Actually, I mentioned (partially) the solution in the old post as well – gflags. This option is not applicable to any bigger application, but we can always implement something similar and take some control over memory overhead. General idea is: every allocated block is followed by a non-accessible page of memory. As soon as application tries to read/write to that region – system reports an error. Worst case memory overhead of my implementation is 8192+4095 bytes (assuming 4k pages). Yes, it’s much, it definitelly doesn’t make sense to plug this system in a global memory allocator. [EDIT: As pointed out by Arseny in the comment, it’s actually even worse as VirtualAlloc has granularity of 64k (well, SYSTEM_INFO::dwAllocationGranularity, but it accounts for 64k in my experience). I still didn’t have memory problems when applying it only locally/on per object basis] Luckily, memory problems are quite rare and usually we can easily narrow down possible culprits (ie. we know which block is getting trashed, we just don’t know when). Nothing easier than only override allocation routines for this particular object type/execution point. Sample implementation (again, assuming Win32 + 4k pages):
void* AllocateProtected(size_t bytes)
{
static const size_t pageSize = 4096;
const size_t numPages = ((bytes + sizeof(void*)) / pageSize) + 1;
void* ptr = VirtualAlloc(NULL, (numPages + 1) * pageSize,
MEM_COMMIT, PAGE_READWRITE);
if (ptr == 0)
return 0;
unsigned char* retMem = (unsigned char*)ptr + (numPages * pageSize);
retMem -= bytes;
*((void**)retMem - 1) = ptr;
DWORD oldProtect;
VirtualProtect(retMem + bytes, 1, PAGE_NOACCESS, &oldProtect);
return retMem;
}
void FreeProtected(const void* ptr)
{
void* originalPtr = *((void**)ptr - 1);
VirtualFree(originalPtr, 0, MEM_RELEASE);
}
...
char* buffer = (char*)AllocateProtected(16);
for (char i = 0; i <= 16; ++i)
{
buffer[i] = i;
}
FreeProtected(buffer);
If you run this piece of code under debugger, it should break execution at the last iteration (for i == 16). For completion, you probably want ConstructProtected/DestructProtected templates, but that should be trivial.

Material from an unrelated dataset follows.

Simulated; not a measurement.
{"series": "Cl_S in monolayer WS₂", "what_changes": "the biaxial strain", "about": "These values are gathered from the members' own records, and the series may have further members that aren't given here. A pair of members is compared in the methods that have both. The methods disagree on it if two put it in opposite orders, each by more than any stated margin, and it's otherwise too close to tell if one is within that margin. Signs are counted likewise. A percentage is null where the mean size is within the margin. Agreement between methods doesn't show that they're right.", "quantities": [{"quantity": "the neutral defect's formation energy, with every element from its own phase, in eV", "methods_and_checks": ["Plane-wave DFT, of single defects or pairs in free-standing monolayers, in cells of 72 to 252 sites at Γ, with no spin–orbit coupling. Each charge's lowest shape and spin was searched for, and charged cells are corrected to a lone defect. HSE06, r²SCAN+rVV10 and rev-vdW-DF2 are relaxed on their own lattices. The screened hybrid, whose exact exchange follows the sheet's screening, is a single point on HSE06's structure. X_Y is X on a site of Y, v a vacancy, ad an adatom and i an interstitial. The levels missed their lab check, by about 15% of the gap against 12 that were measured on substrates, and ordered those no better than chance. HSE06's type of doping was right in 24 of 26 cases. No formation energy was checked against a measurement."], "members": [{"member": "-2%", "HSE06": 1.85, "r²SCAN+rVV10": 1.51, "rev-vdW-DF2": 1.52}, {"member": "0%", "HSE06": 1.82, "r²SCAN+rVV10": 1.49, "rev-vdW-DF2": 1.55}, {"member": "+2%", "note": "The defect overlaps its images, so this value depends on the cell's size. In r²SCAN+rVV10 it moves by +0.19 eV from Γ to the zone's boundary. In r²SCAN+rVV10 and rev-vdW-DF2 a carrier spreads over the cell, unlike in HSE06. At the charge 0, r²SCAN+rVV10 has another shape or spin than HSE06, and rev-vdW-DF2 starts from that.", "HSE06": 1.74, "r²SCAN+rVV10": 1.39, "rev-vdW-DF2": 1.45}, {"member": "+4%", "note": "A carrier spreads over the cell, so this value depends on the cell's size. In r²SCAN+rVV10 it moves by +0.27 eV from Γ to the zone's boundary.", "HSE06": 1.53, "r²SCAN+rVV10": 1.13, "rev-vdW-DF2": 1.21}], "agreement": {"margin": 0.1, "all methods": {"on_each_member's_sign": {"agree": 4, "disagree": 0}, "on_each_pair's_order": {"agree": 3, "disagree": 0, "too_close_to_tell": 3}}, "r²SCAN+rVV10 against HSE06": {"on_each_member's_sign": {"agree": 4, "disagree": 0}, "on_each_pair's_order": {"agree": 4, "disagree": 0, "too_close_to_tell": 2}, "mean_difference": -0.355, "mean_absolute_difference_as_percent_of_the_mean_size": 20.5, "mean_absolute_difference_in_changes_between_members_as_percent_of_their_mean_size": 21.2}, "rev-vdW-DF2 against HSE06": {"on_each_member's_sign": {"agree": 4, "disagree": 0}, "on_each_pair's_order": {"agree": 3, "disagree": 0, "too_close_to_tell": 3}, "mean_difference": -0.303, "mean_absolute_difference_as_percent_of_the_mean_size": 17.4, "mean_absolute_difference_in_changes_between_members_as_percent_of_their_mean_size": 20.2}}}, {"quantity": "the (+1/0) level, in eV above the middle of each method's own gap", "methods_and_checks": ["Plane-wave DFT, of single defects or pairs in free-standing monolayers, in cells of 72 to 252 sites at Γ, with no spin–orbit coupling. Each charge's lowest shape and spin was searched for, and charged cells are corrected to a lone defect. HSE06, r²SCAN+rVV10 and rev-vdW-DF2 are relaxed on their own lattices. The screened hybrid, whose exact exchange follows the sheet's screening, is a single point on HSE06's structure. X_Y is X on a site of Y, v a vacancy, ad an adatom and i an interstitial. The levels missed their lab check, by about 15% of the gap against 12 that were measured on substrates, and ordered those no better than chance. HSE06's type of doping was right in 24 of 26 cases. No formation energy was checked against a measurement."], "members": [{"member": "-2%", "note": "HSE06's gap is 2.55 eV.", "HSE06": 0.26, "screened hybrid": 0.26, "r²SCAN+rVV10": 0.26, "rev-vdW-DF2": 0.25}, {"member": "0%", "note": "HSE06's gap is 2.36 eV.", "HSE06": 0.33, "screened hybrid": 0.33, "r²SCAN+rVV10": 0.32, "rev-vdW-DF2": 0.29}, {"member": "+2%", "note": "HSE06's gap is 1.87 eV. The defect overlaps its images, so this value depends on the cell's size. In r²SCAN+rVV10 it moves by +0.18 eV from Γ to the zone's boundary. In r²SCAN+rVV10, rev-vdW-DF2 and r²SCAN+rVV10 with spin–orbit coupling a carrier spreads over the cell, unlike in HSE06. At the charge 0, r²SCAN+rVV10 has another shape or spin than HSE06, and rev-vdW-DF2 starts from that.", "HSE06": 0.33, "screened hybrid": 0.33, "r²SCAN+rVV10": 0.27, "rev-vdW-DF2": 0.28}, {"member": "+4%", "note": "HSE06's gap is 1.38 eV. A carrier spreads over the cell, so this is a shallow, band-like level whose depth is mostly set by the cell's size, above all in the screened hybrid. In r²SCAN+rVV10 it moves by +0.26 eV from Γ to the zone's boundary.", "HSE06": 0.19, "screened hybrid": 0.18, "r²SCAN+rVV10": 0.07, "rev-vdW-DF2": 0.09}], "agreement": {"margin": 0.1, "all methods": {"on_each_member's_sign": {"agree": 3, "disagree": 0, "too_close_to_tell": 1}, "on_each_pair's_order": {"agree": 2, "disagree": 0, "too_close_to_tell": 4}}, "screened hybrid against HSE06": {"on_each_member's_sign": {"agree": 4, "disagree": 0}, "on_each_pair's_order": {"agree": 2, "disagree": 0, "too_close_to_tell": 4}, "mean_difference": -0.0025, "mean_absolute_difference_as_percent_of_the_mean_size": 0.9, "mean_absolute_difference_in_changes_between_members_as_percent_of_their_mean_size": null}, "r²SCAN+rVV10 against HSE06": {"on_each_member's_sign": {"agree": 3, "disagree": 0, "too_close_to_tell": 1}, "on_each_pair's_order": {"agree": 2, "disagree": 0, "too_close_to_tell": 4}, "mean_difference": -0.0475, "mean_absolute_difference_as_percent_of_the_mean_size": 17.1, "mean_absolute_difference_in_changes_between_members_as_percent_of_their_mean_size": null}, "rev-vdW-DF2 against HSE06": {"on_each_member's_sign": {"agree": 3, "disagree": 0, "too_close_to_tell": 1}, "on_each_pair's_order": {"agree": 2, "disagree": 0, "too_close_to_tell": 4}, "mean_difference": -0.05, "mean_absolute_difference_as_percent_of_the_mean_size": 18.0, "mean_absolute_difference_in_changes_between_members_as_percent_of_their_mean_size": null}}}, {"quantity": "the (0/-1) level, in eV above the middle of each method's own gap", "methods_and_checks": ["Plane-wave DFT, of single defects or pairs in free-standing monolayers, in cells of 72 to 252 sites at Γ, with no spin–orbit coupling. Each charge's lowest shape and spin was searched for, and charged cells are corrected to a lone defect. HSE06, r²SCAN+rVV10 and rev-vdW-DF2 are relaxed on their own lattices. The screened hybrid, whose exact exchange follows the sheet's screening, is a single point on HSE06's structure. X_Y is X on a site of Y, v a vacancy, ad an adatom and i an interstitial. The levels missed their lab check, by about 15% of the gap against 12 that were measured on substrates, and ordered those no better than chance. HSE06's type of doping was right in 24 of 26 cases. No formation energy was checked against a measurement."], "members": [{"member": "-2%", "note": "HSE06's gap is 2.55 eV.", "HSE06": 1.03, "screened hybrid": 1.0, "r²SCAN+rVV10": 0.96, "rev-vdW-DF2": 0.85}, {"member": "0%", "note": "HSE06's gap is 2.36 eV.", "HSE06": 1.24, "screened hybrid": 1.23, "r²SCAN+rVV10": 1.17, "rev-vdW-DF2": 0.96}, {"member": "+2%", "note": "No such level was found in or near the gap."}, {"member": "+4%", "note": "No such level was found in or near the gap."}], "agreement": {"margin": 0.1, "all methods": {"on_each_member's_sign": {"agree": 2, "disagree": 0}, "on_each_pair's_order": {"agree": 1, "disagree": 0}}, "screened hybrid against HSE06": {"on_each_member's_sign": {"agree": 2, "disagree": 0}, "on_each_pair's_order": {"agree": 1, "disagree": 0}, "mean_difference": -0.02, "mean_absolute_difference_as_percent_of_the_mean_size": 1.8, "mean_absolute_difference_in_changes_between_members_as_percent_of_their_mean_size": 9.5}, "r²SCAN+rVV10 against HSE06": {"on_each_member's_sign": {"agree": 2, "disagree": 0}, "on_each_pair's_order": {"agree": 1, "disagree": 0}, "mean_difference": -0.07, "mean_absolute_difference_as_percent_of_the_mean_size": 6.2, "mean_absolute_difference_in_changes_between_members_as_percent_of_their_mean_size": 0.0}, "rev-vdW-DF2 against HSE06": {"on_each_member's_sign": {"agree": 2, "disagree": 0}, "on_each_pair's_order": {"agree": 1, "disagree": 0}, "mean_difference": -0.23, "mean_absolute_difference_as_percent_of_the_mean_size": 20.3, "mean_absolute_difference_in_changes_between_members_as_percent_of_their_mean_size": 47.6}}}]}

As mentioned, normally you don’t want to have those enabled, it’s your little AT squad. Apply when & where needed, squash the bug, retreat.
Old comments
Arseny Kapoulkine 2010-10-10 08:03:24
- A more thorough (but even more virtual space hungry, unless you’re on x64) approach is to VirtualProtect with PAGE_NOACCESS on free, and never release - this ensures lack of access to deleted objects.
- I’m using this in my unit tests for a long time, and I had to to a malloc instead of VirtualAlloc. Unfortunately, VirtualAlloc has a granularity of 64K, which means that the memory overhead is 64K for small allocations.
Simon Kozlov 2010-10-10 16:34:34
AppVerifier will do that and more for you.
I like the idea of protecting just a particular set of allocations though.
Also, on Windows you can use instrumented heap, which logs and checks a lot of things with less overhead and good chance of debugging the problem without additional re-runs.
Advanced Windows Debugging (http://www.amazon.com/Advanced-Windows-Debugging-Mario-Hewardt/dp/0321374460) has a good discussion on that.
admin 2010-10-10 16:38:58
Yeah, the problem with AppVerifier is that I never managed to even progress past loading a very simple game level, memory overhead was just too big.
castano 2010-10-11 22:09:32
In the past I’ve used electric fence for that, there’s no need to use it globally, you can instead use EF_malloc/EF_free just where needed. There’s a win32 port here:
http://code.google.com/p/electric-fence-win32/